What the exercise asks:
Write out, without any change, the lines in the material below that run from the line with "Ag₂MnS₄Sn (I-42m, #121)" through the line with "nm: 26 μm²/μm³", both included.

Material for this exercise:
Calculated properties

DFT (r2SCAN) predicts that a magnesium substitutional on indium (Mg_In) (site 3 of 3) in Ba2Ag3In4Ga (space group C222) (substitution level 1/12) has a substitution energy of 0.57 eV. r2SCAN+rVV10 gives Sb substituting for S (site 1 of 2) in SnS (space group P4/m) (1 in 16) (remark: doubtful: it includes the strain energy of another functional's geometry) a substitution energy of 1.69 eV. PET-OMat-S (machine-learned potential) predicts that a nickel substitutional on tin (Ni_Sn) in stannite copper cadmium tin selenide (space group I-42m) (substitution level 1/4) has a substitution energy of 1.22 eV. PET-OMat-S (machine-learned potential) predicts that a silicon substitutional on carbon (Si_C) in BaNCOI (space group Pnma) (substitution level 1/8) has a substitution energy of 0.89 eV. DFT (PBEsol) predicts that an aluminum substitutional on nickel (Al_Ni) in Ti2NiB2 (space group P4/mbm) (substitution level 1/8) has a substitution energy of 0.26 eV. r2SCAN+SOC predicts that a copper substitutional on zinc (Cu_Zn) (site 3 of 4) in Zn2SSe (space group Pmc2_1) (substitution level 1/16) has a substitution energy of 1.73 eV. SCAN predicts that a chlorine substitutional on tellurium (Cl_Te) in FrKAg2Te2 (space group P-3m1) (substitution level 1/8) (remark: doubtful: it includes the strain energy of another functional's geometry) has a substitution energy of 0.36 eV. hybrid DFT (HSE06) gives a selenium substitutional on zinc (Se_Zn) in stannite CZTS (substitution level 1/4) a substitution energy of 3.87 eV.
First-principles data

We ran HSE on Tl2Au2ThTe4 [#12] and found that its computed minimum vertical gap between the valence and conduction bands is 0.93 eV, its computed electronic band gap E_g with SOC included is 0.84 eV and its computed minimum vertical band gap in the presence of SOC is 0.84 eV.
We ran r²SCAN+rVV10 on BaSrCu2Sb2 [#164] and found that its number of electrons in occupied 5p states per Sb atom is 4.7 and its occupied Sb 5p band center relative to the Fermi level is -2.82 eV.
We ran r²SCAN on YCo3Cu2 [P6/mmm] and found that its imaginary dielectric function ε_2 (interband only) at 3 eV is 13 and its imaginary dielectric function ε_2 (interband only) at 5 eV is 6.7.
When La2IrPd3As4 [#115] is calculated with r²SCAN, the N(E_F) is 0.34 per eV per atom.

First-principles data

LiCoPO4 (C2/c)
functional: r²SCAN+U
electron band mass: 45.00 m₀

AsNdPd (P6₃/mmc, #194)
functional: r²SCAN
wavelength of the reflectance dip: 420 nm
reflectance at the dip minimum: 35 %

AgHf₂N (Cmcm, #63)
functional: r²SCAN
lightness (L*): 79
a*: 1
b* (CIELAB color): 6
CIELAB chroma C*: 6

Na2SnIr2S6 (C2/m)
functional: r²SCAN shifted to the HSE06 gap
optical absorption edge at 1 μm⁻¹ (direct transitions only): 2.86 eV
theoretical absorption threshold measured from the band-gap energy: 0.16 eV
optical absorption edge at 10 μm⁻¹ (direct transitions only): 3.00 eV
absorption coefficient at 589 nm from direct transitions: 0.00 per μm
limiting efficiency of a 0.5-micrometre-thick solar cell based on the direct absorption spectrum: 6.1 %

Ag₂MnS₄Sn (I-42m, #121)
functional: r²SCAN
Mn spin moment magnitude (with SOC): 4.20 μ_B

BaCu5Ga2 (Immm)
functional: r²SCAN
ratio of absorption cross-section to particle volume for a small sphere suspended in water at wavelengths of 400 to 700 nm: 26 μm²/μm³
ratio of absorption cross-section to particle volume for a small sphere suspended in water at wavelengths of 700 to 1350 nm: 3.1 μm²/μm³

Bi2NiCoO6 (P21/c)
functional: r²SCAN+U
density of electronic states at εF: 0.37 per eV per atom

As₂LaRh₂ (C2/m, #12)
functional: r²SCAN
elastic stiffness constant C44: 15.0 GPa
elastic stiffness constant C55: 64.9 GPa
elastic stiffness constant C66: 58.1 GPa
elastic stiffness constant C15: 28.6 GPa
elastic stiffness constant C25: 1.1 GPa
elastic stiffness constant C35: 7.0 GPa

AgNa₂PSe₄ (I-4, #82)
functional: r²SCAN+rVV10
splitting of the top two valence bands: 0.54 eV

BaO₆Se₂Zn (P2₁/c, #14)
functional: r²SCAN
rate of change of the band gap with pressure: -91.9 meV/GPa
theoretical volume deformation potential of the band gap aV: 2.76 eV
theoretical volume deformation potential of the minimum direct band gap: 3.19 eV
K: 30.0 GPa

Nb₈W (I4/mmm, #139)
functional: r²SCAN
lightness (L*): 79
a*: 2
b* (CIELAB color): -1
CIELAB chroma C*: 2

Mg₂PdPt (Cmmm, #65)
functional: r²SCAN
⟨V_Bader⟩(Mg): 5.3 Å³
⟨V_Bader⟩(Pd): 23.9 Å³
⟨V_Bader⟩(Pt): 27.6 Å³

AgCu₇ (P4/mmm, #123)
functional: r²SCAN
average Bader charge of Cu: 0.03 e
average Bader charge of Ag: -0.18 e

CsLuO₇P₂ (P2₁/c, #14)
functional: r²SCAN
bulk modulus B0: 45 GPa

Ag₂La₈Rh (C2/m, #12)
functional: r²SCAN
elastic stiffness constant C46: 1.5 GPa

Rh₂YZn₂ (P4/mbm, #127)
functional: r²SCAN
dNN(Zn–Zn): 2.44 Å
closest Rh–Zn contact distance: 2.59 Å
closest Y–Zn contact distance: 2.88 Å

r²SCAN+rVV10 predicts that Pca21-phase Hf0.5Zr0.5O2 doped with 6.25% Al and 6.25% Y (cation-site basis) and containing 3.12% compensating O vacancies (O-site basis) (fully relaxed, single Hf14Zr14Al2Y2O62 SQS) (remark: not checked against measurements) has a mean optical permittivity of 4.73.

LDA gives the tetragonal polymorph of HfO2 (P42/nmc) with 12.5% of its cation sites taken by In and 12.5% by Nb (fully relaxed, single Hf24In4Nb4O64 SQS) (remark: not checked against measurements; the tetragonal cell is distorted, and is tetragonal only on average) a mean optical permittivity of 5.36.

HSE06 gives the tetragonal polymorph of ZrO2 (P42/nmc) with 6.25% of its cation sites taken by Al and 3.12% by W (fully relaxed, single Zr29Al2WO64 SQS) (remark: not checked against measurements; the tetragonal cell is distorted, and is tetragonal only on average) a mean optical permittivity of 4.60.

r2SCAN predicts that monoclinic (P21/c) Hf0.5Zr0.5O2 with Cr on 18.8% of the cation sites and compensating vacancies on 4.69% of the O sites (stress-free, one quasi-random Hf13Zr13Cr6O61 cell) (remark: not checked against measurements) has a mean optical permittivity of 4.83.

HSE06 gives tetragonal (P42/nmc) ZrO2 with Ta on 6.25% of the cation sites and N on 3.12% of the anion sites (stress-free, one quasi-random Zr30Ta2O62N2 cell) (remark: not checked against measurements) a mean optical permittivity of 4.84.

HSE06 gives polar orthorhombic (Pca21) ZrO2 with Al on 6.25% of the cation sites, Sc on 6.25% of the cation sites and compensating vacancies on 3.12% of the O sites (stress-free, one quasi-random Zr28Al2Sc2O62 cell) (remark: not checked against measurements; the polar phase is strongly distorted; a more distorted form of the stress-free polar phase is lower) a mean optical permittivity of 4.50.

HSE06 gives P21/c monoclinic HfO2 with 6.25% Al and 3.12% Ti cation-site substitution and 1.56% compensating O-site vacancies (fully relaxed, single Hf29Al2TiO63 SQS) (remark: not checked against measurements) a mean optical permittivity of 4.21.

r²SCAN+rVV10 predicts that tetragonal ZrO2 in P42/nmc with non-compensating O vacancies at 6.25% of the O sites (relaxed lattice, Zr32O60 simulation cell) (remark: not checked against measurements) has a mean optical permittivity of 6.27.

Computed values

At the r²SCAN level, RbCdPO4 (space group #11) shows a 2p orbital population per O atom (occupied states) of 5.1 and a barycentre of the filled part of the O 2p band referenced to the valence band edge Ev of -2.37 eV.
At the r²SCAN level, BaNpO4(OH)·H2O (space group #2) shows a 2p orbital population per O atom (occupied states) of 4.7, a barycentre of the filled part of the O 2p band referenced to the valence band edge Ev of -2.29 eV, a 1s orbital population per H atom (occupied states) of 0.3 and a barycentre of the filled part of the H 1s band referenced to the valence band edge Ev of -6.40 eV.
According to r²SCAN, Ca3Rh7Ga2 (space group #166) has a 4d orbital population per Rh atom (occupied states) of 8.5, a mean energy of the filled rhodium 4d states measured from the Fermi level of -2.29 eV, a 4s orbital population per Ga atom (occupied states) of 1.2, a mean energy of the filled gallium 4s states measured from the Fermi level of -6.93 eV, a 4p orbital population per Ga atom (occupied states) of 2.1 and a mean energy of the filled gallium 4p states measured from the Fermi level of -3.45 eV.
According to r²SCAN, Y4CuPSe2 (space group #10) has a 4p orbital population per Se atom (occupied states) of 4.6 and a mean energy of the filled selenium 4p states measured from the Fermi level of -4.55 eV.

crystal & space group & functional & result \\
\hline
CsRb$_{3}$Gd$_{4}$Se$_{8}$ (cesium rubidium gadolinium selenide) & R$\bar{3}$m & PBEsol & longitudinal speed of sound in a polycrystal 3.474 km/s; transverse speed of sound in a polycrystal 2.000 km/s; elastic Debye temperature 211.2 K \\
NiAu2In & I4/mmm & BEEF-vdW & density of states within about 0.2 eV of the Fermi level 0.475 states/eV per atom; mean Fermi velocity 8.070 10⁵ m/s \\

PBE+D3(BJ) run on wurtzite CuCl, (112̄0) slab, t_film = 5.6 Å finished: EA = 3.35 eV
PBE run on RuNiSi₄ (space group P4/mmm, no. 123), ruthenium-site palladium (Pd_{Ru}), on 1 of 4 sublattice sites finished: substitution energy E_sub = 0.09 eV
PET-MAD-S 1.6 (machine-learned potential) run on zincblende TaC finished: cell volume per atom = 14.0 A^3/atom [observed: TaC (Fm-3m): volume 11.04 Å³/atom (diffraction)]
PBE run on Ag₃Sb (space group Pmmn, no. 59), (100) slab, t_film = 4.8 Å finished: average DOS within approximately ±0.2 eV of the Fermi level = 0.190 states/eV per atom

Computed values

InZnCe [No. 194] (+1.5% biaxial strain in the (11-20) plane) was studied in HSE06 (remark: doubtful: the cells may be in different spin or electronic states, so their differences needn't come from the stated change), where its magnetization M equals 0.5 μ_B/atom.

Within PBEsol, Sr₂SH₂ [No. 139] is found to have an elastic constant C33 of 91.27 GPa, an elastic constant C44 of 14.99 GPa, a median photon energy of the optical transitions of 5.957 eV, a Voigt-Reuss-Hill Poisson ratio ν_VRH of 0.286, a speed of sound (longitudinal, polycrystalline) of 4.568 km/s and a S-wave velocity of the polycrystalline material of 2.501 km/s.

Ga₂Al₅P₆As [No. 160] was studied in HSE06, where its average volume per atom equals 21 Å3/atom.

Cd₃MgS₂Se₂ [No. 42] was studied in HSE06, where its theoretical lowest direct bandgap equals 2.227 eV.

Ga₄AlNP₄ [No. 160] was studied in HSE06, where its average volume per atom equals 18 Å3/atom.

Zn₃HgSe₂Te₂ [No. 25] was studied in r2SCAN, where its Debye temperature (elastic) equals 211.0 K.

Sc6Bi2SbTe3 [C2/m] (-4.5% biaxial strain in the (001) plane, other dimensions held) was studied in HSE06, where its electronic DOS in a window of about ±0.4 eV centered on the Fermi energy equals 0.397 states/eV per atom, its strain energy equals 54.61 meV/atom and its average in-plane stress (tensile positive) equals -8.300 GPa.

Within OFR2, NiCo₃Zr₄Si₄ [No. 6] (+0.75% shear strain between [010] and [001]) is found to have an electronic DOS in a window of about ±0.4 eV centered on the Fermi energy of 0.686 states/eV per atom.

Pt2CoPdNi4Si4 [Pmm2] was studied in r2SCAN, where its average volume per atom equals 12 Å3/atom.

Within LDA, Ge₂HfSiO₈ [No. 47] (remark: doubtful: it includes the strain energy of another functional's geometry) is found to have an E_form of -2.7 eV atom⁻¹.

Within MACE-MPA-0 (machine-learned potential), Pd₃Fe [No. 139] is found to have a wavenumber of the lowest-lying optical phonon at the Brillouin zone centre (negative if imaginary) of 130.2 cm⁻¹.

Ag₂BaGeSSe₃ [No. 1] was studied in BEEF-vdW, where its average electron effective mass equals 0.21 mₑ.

Output of the task:
Ag₂MnS₄Sn (I-42m, #121)
functional: r²SCAN
Mn spin moment magnitude (with SOC): 4.20 μ_B

BaCu5Ga2 (Immm)
functional: r²SCAN
ratio of absorption cross-section to particle volume for a small sphere suspended in water at wavelengths of 400 to 700 nm: 26 μm²/μm³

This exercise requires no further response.